How I got into (spi-)ritual tattooing
Summer 2008 in Zurich's Niederdorf district.
I'm getting a Polynesian symbol tattooed on my forearm. I've been coming to this studio since my 18th birthday two years ago to get tattoos from M. It's a hot summer day, and the window in our room on the first floor is open.
Suddenly, Spirit whispers in my ear: “You can do that without a machine.”
“What?” I ask inwardly.
“Tattooing, of course. Don't you remember? We did it so often. But back then you had a different body.”
I think about it. I read somewhere that prisoners tattoo themselves with indian ink. There's a stationery store on my way home, and I should have sewing needles lying around somewhere.

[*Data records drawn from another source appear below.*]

Na₂TiF₆ (P321, No. 150)
functional: r2SCAN+rVV10
bulk modulus B0: 38 GPa

AgCu₂TaS₄ (P4̄2m, No. 111)
functional: r2SCAN+rVV10
bulk modulus B0: 38 GPa

Cs₂LiLuI₆ (Fm3̄m, No. 225)
functional: r2SCAN+rVV10
bulk modulus B0: 18 GPa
Simulation summary

| formula | case | theory | remark | result |
|---|---|---|---|---|
| thermal ALD of iridium from (ethylcyclopentadienyl)(1,5-cyclooctadiene)iridium and O2 on Ir(111) | doses: 10 Pa for 2 s then 100 Pa for 10 s, with 5 s purges, cod: 1,5-cyclooctadiene | a mean-field microkinetic model on optB88-vdW//rev-vdW-DF2 (worse than guessing on published processes) | this model missed its lab check; the model has no sink for the precursor's carbon, so any that stays limits growth; self-limited growth | net per-cycle Ir growth at 300 °C 0.52 atoms/nm² |
| thermal ALD of IrSi on Si-terminated IrSi(011) (axes b < a < c) from IrCl3, then SiH4, then H2 | doses: 10 Pa for 2 s then 100 Pa for 10 s then 100 Pa for 10 s, with 5 s purges | a mean-field microkinetic model on r2SCAN+rVV10//rev-vdW-DF2 (worse than guessing on published processes) | this model missed its lab check; growth from the precursor alone may be false; some by-products' volatility is assumed; saturation is unsure, as dense layers rebuild the surface; unlimited, CVD-like growth from an endless supply of gas, off the film's composition | net per-cycle Ir growth at 400 °C 1300 atoms/nm²; net per-cycle Si growth at 400 °C 2200 atoms/nm² |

Formula; Symmetry; Method; Result
monoclinic Sr2Ag2RuO6; C2/m; r2SCAN; "number of 4d electrons per silver atom in filled states 9.7; silver 4d band centre (filled states only, Fermi level at zero) -2.85 eV; number of 4d electrons per ruthenium atom in filled states 5.4; ruthenium 4d band centre (filled states only, Fermi level at zero) -4.74 eV; number of 2p electrons per oxygen atom in filled states 5.0; oxygen 2p band centre (filled states only, Fermi level at zero) -2.87 eV"
anti-K2NiF4-type Ba4Sb2O; -; GW (G₀W₀@r²SCAN); "computed min. direct gap 1.51 eV; QP weight at the VBM 0.76; quasiparticle renormalization factor Z at the CBM 0.78; computed band gap with SOC 1.33 eV; computed min. direct gap (incl. SOC) 1.33 eV"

Computed values

crystal; space group; system; theory; theoretical band gap [eV]
Hf₃TiZr₄N₂; Fmmm, #69; -; HSE12; 0.00
Mg4Se3Te; Cm; +1% uniaxial strain along [010]; r2SCANh+SOC; 3.07
W2Nb; Cmcm; -1.2% biaxial strain in the (100) plane; HSE06; 0.00
HfNbZn₂; Fm-3m, #225; -; PBEsol; 0.00
Mg₂Pd₃As; R-3m, #166; -; LDA; 0.00
HP1-silicon disulfide; -; -; SCAN+rVV10; 3.40
Au₄In₇Sn; P-43m, #215; -; MS-PBEl; 0.00
Ba₂Sb₃AsBi₂; P1, #1; -; vdW-DF-cx; 0.00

Simulation summary

| Compound | Symmetry | Theory | Result |
|---|---|---|---|
| LiCa₂AgAs₂ | Pmc2₁, no. 26 | r2SCAN | DOS effective mass of electrons mde 0.60 m_0; lightest principal electron mass 0.32 m_0; m*e along the heaviest axis 1.23 m_0; energy separation to the next conduction band at the CBM 0.74 eV; hole density-of-states effective mass 0.38 m_0; minimum eigenvalue of the hole effective-mass tensor 0.14 m_0 |
| Rb2AgSbI6 | R-3 | r2SCAN+rVV10 | DOS effective mass of electrons mde 0.67 m_0; lightest principal electron mass 0.29 m_0; m*e along the heaviest axis 0.34 m_0; energy separation to the next conduction band at the CBM 1.85 eV; hole density-of-states effective mass 1.07 m_0; minimum eigenvalue of the hole effective-mass tensor 0.39 m_0 |
| Ga₃AlO₆ | R3, no. 146 | r2SCAN | DOS effective mass of electrons mde 0.30 m_0; lightest principal electron mass 0.30 m_0; m*e along the heaviest axis 0.31 m_0; energy separation to the next conduction band at the CBM 3.51 eV; hole density-of-states effective mass 6.70 m_0; minimum eigenvalue of the hole effective-mass tensor 2.00 m_0 |
| Al2SnS4 | I422 | r2SCAN | DOS effective mass of electrons mde 0.48 m_0; lightest principal electron mass 0.27 m_0; m*e along the heaviest axis 0.33 m_0; energy separation to the next conduction band at the CBM 1.00 eV; hole density-of-states effective mass 0.86 m_0; minimum eigenvalue of the hole effective-mass tensor 0.71 m_0 |
| LuInGa₂O₆ | P31m, no. 157 | r2SCAN | DOS effective mass of electrons mde 0.29 m_0; lightest principal electron mass 0.30 m_0; m*e along the heaviest axis 0.30 m_0; energy separation to the next conduction band at the CBM 1.89 eV; hole density-of-states effective mass 4.48 m_0; minimum eigenvalue of the hole effective-mass tensor 4.39 m_0 |
| Si₂HI | P3m1, no. 156 | r2SCAN+rVV10 | DOS effective mass of electrons mde 2.47 m_0; lightest principal electron mass 0.23 m_0; m*e along the heaviest axis 3.35 m_0; energy separation to the next conduction band at the CBM 1.00 eV; hole density-of-states effective mass 1.90 m_0; minimum eigenvalue of the hole effective-mass tensor 0.73 m_0 |
| NaHSe | R3m | r2SCAN | DOS effective mass of electrons mde 0.29 m_0; lightest principal electron mass 0.27 m_0; m*e along the heaviest axis 0.34 m_0; energy separation to the next conduction band at the CBM 3.65 eV; hole density-of-states effective mass 5.32 m_0; minimum eigenvalue of the hole effective-mass tensor 0.95 m_0 |
| anti-Ruddlesden–Popper Ba4As2O | I4/mmm | r2SCAN | DOS effective mass of electrons mde 0.34 m_0; lightest principal electron mass 0.23 m_0; m*e along the heaviest axis 0.85 m_0; energy separation to the next conduction band at the CBM 0.61 eV; hole density-of-states effective mass 1.03 m_0; minimum eigenvalue of the hole effective-mass tensor 0.34 m_0 |
| HfSe₂ | R-3m, no. 166 | r2SCAN+D4 | DOS effective mass of electrons mde 1.50 m_0; smallest vertical gap to the next band up among states near the conduction band edge 2.57 eV; lightest principal electron mass 0.35 m_0; m*e along the heaviest axis 1.01 m_0; energy separation to the next conduction band at the CBM 2.83 eV; hole density-of-states effective mass 0.99 m_0 |
| LuBeAlC2 | P3m1 | r2SCAN+rVV10 | DOS effective mass of electrons mde 1.95 m_0; lightest principal electron mass 0.27 m_0; m*e along the heaviest axis 4.93 m_0; energy separation to the next conduction band at the CBM 4.63 eV; hole density-of-states effective mass 1.11 m_0; minimum eigenvalue of the hole effective-mass tensor 0.51 m_0 |
| HfSb₂S₅ | C2/m, no. 12 | r2SCAN+rVV10 | DOS effective mass of electrons mde 2.68 m_0; lightest principal electron mass 0.38 m_0; m*e along the heaviest axis 4.36 m_0; energy separation to the next conduction band at the CBM 0.20 eV; hole density-of-states effective mass 1.54 m_0; minimum eigenvalue of the hole effective-mass tensor 0.76 m_0 |
| Zr2RhIrBi2 | P-4m2 | r2SCAN+rVV10 | DOS effective mass of electrons mde 0.32 m_0; lightest principal electron mass 0.34 m_0; m*e along the heaviest axis 0.39 m_0; energy separation to the next conduction band at the CBM 0.33 eV; hole density-of-states effective mass 1.68 m_0; minimum eigenvalue of the hole effective-mass tensor 0.56 m_0 |
| InGa11B4O24 | Pm | r2SCAN | DOS effective mass of electrons mde 0.33 m_0; lightest principal electron mass 0.33 m_0; m*e along the heaviest axis 0.36 m_0; energy separation to the next conduction band at the CBM 2.37 eV; hole density-of-states effective mass 9.20 m_0; minimum eigenvalue of the hole effective-mass tensor 1.92 m_0 |
| AuCrTeSe | R3m | r2SCAN+rVV10 | DOS effective mass of electrons mde 2.26 m_0; lightest principal electron mass 0.69 m_0; m*e along the heaviest axis 0.71 m_0; energy separation to the next conduction band at the CBM 0.98 eV; hole density-of-states effective mass 0.67 m_0; minimum eigenvalue of the hole effective-mass tensor 0.37 m_0 |
| LiBiS₂ | P4/nmm, no. 129 | r2SCAN+rVV10 | DOS effective mass of electrons mde 0.70 m_0; lightest principal electron mass 0.13 m_0; m*e along the heaviest axis 1.47 m_0; energy separation to the next conduction band at the CBM 0.29 eV; hole density-of-states effective mass 0.89 m_0; minimum eigenvalue of the hole effective-mass tensor 0.18 m_0 |
| AuCrSe₄ | P2/m, no. 10 | r2SCAN | DOS effective mass of electrons mde 2.23 m_0; lightest principal electron mass 0.45 m_0; m*e along the heaviest axis 3.11 m_0; energy separation to the next conduction band at the CBM 0.59 eV; hole density-of-states effective mass 0.54 m_0; minimum eigenvalue of the hole effective-mass tensor 0.37 m_0 |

Computed values

1. ordered Ba$_{0.5}$Sr$_{0.5}$RuO$_3$ (No. 44): rev-vdW-DF2 D(E) averaged from about 0.2 eV below to about 0.2 eV above E$_F$ 0.505 states/eV per atom, spin polarisation in the vicinity of the Fermi level -9.65 %, largest single-site spin moment (m$_{max}$) 1.162 Bohr magnetons
2. zinc metastannate (No. 160): SevenNet-l3i5+D3(BJ) (machine-learned potential) lowest Γ-point phonon frequency excluding acoustic modes (imaginary reported as negative) 114.2 cm⁻¹
3. ordered SnS$_{0.125}$Se$_{0.375}$Te$_{0.5}$ (No. 12): optB88-vdW E$_f$ -0.39 eV per atom
4. ordered Zn$_{0.5}$Cd$_{0.5}$Cl$_2$, sheet: vdW-DF IP 7.98 eV
5. Cd3 Hg1 Te6 Zn2 (No. 156), pressurized to 4.5 GPa: PET-MAD-S 1.6 (machine-learned potential) atomic volume 30.1 Å3/atom
6. Ge3 Si1 Sn2 (No. 44), biaxially strained by +0.5% in the (001) plane: DFT-PBEsol a-axis lattice constant 4.192 angstrom, length of lattice vector b 4.212 angstrom, c-axis length 17.78 angstrom, theoretical density 5.112 g/cm³, mean nearest-neighbour (NN) spacing 2.526 angstrom, minimum first-shell distance around Ge 2.468 angstrom
7. Ba3FeIr2O9 (P63/mmc): PBE+U E$_f$ -2.17 eV per atom
8. Pb3 Se4 Sn1 (No. 65), biaxially strained by -1.5% in the (001) plane: DFT-PBE strain energy 3.817 meV atom⁻¹, average in-plane stress (tensile positive) -1.383 GPa
9. ordered AlP$_{0.25}$Sb$_{0.5}$As$_{0.25}$ (No. 6): DFT-PBEsol compression modulus 64 GPa
10. TiO2 (Pnma): DFT (LDA) calculated minimum direct energy gap 3.227 eV [experimental value: TiO2 (anatase, I41/amd): smallest direct gap 3.5 eV]
11. bismuth tellurochloride (No. 186), -0.75% uniaxial strain parallel to [0001]: GW (G₀W₀@PBE) calculated minimum direct energy gap 1.804 eV [experimental value: unstrained BiTeCl (polar hexagonal layered, P63mc): band gap 0.7 eV (optical spectroscopy)]
12. Al1 Lu2 O6 Sc1 (No. 123): DFT-PBEsol (remark: doubtful) direction-averaged hole mass m$_h$ (harmonic mean) 0.665 m_0
13. cubic perovskite lead metastannate: DFT (LDA) atomic volume 13.2 Å3/atom [experimental value: PbSnO3 (Fd-3m): volume 15.39 Å³/atom (diffraction)]
14. GeBiSbS4 (I-4m2), at 8 GPa: DFT-PBEsol ΔV/V$_0$ -9.598 %
15. Ag7 In1 O4 (No. 12): DFT-PBE theoretical density 6.702 g/cm³, mean nearest-neighbour (NN) spacing 2.111 angstrom, a-axis lattice constant 7.194 angstrom, length of lattice vector b 6.699 angstrom, c-axis length 9.717 angstrom, conventional unit cell angle β 98.84 degrees
16. ordered Mg$_{0.2}$Zn$_{0.8}$O (No. 160): BLYP (remark: doubtful: it includes the strain energy of another functional's geometry) E$_f$ -1.89 eV per atom
17. TiNbGa2 (Pmmm), -0.75% biaxial strain in the (001) plane: DFT-PBEsol (remark: doubtful) average in-plane stress (tensile positive) -2.150 GPa
18. beta-lithium aluminum hydride: HSE06@PBE calculated minimum direct energy gap 4.879 eV
19. ordered Ta$_{0.5}$Nb$_{0.5}$MoC (No. 156), ordered P3m1 structure with 40% unlike-atom pairs: DFT (LDA) D(E) averaged from about 0.4 eV below to about 0.4 eV above E$_F$ 0.368 states/eV per atom
20. Cd3 S1 Te2 (No. 119), biaxially strained by +2% in the (100) plane, cell otherwise fixed: PET-OMAD-S (machine-learned potential) strain energy 7.648 meV atom⁻¹, average in-plane stress (tensile positive) 1.913 GPa
21. As7 Sb1 (No. 6), biaxially strained by +1.5% in the (100) plane: DFT (LDA) (remark: doubtful) D(E) averaged from about 0.2 eV below to about 0.2 eV above E$_F$ 0.107 states/eV per atom
22. ordered Ga$_{0.5}$Al$_{0.5}$As$_{0.875}$Sb$_{0.125}$ (No. 6): DFT-PBEsol a-axis lattice constant 7.015 angstrom, length of lattice vector b 4.056 angstrom, c-axis length 13.42 angstrom, theoretical density 4.562 g/cm³, mean nearest-neighbour (NN) spacing 2.463 angstrom, conventional unit cell angle β 100.1 degrees
23. Li2 O6 Ta1 V1 (No. 146): DFT-PBEsol calculated E$_{gap}$ 2.41 eV
24. molybdenum ditelluride (No. 205): DFT-PBE D(E) averaged from about 0.4 eV below to about 0.4 eV above E$_F$ 0.556 states/eV per atom, spin polarisation in the vicinity of the Fermi level -58.59 %, polycrystalline shear modulus in the Voigt-Reuss-Hill approximation 40.18 GPa, Hill Young's modulus E$_H$ 103.7 GPa, elastic constant C$_{11}$ 156.7 GPa, elastic constant C$_{12}$ 45.01 GPa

As I'm already forming my plan, Spirit whispers again: “And everything that someone walking down the street thinks when they hear the whirring of the machine goes into your tattoo.”
I think about it. Energy follows attention. So that makes perfect sense.
“Can we close the window, please?” I ask M. He shrugs his shoulders and does as I ask.
Back home, equipped with fresh sewing needles and indian ink, I sit down. Didn't it say that you should wrap a thread around the needle because sewing needles are not made to hold ink? Yes, that makes it easier.
Typical young Dada, I don't bother to engrave a motif. I want to create small, fine lines – practice.
A short time later, I get the tip to ask Pullmann if they can supply me with real tattoo supplies (at that time, only studios were allowed to buy them), and from then on, thanks to their generosity, I work with “real” tattoo needles and ink.
Five years of self-study pass before I meet my human handpoke tattoo mentor in India and book an apprenticeship with him.
Only to hear words from him that somehow sound really familiar:
“You can do that already. Don't you remember, we did this together many times. We just had different bodies back then.”
To this day, I proudly wear those first practice lines from 2008 on my left forearm. They are neither very straight nor very black (it's indian ink, after all). But they remind me of one of the moments that would change my life forever.